Very Amateur Naturalist

I think most people are Very Amateur Naturalists. I think this is true even in 2021. As true as the fact that I’m writing this on the Internet, most people have a window or have a reason to go outside every day. Maybe that reason is to walk your own domesticated dog.

This morning while watering plants I was thinking that this must be true. I was thinking of this especially this morning because I skimmed an essay by Richard Smyth called Little Parishes of the Sky (this was shared by Andrew Klavan on twitter.) I was especially delighted by the true admission of naturalist Bruce Cummings that Smyth mentions, “Cummings came to find that he was more enlivened by the birds at his window than by the presence of his infant daughter.” I know this feeling. I enjoy sitting outside and having coffee with my chickens. They cluck and peck and dart and comfort me in a way that my children cannot.

I’m reading a book by Conrad Baars called Doctor of the Heart. It is 1943 and he is about to enter the Nazi prison camp Buchenwald. I imagine even in Buchenwald prisoners had birds to watch. That is the thought that I had while watering my plants. I immediately wondered if that would be a terrible thought to share, “Even in Nazi camps there are birds to watch that can lift one’s spirits!” How naive, right? But I think it helps to prove the idea of Very Amateur Naturalists.

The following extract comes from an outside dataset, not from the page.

DFT results

compound	symmetry	functional	ħω_p,max − ħω_p,min [eV]
LaTe2S	Cmcm	PBEsol	7.65
Y4BiTe4	P-3m1	r2SCAN+rVV10	2.33
LaYTe4S2	No. 38	r2SCAN+rVV10	7.97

Bruce Cummings was dying of MS in 1917 when the birds enlivened him more than his infant daughter. Where there are crows and sparrows there is something normal. There is the whiff of life carrying on, uninterrupted. There is foraging for sustenance, bathing in puddles, catching insects and preening in the sun; there are small birds chasing grackles from their nests, hummingbirds flying high to drop and make their loud chirp; there are quail running across the yard in a large covey. All this life will carry on amidst human suffering and loss. I imagine watching your infant daughter while you’re dying of MS would bring a heaviness that sparrows quarreling on your windowsill would not. The sparrows will not know you’re gone. You will not orphan the sparrows. And yet, not a sparrow falls to the ground without Our Lord knowing.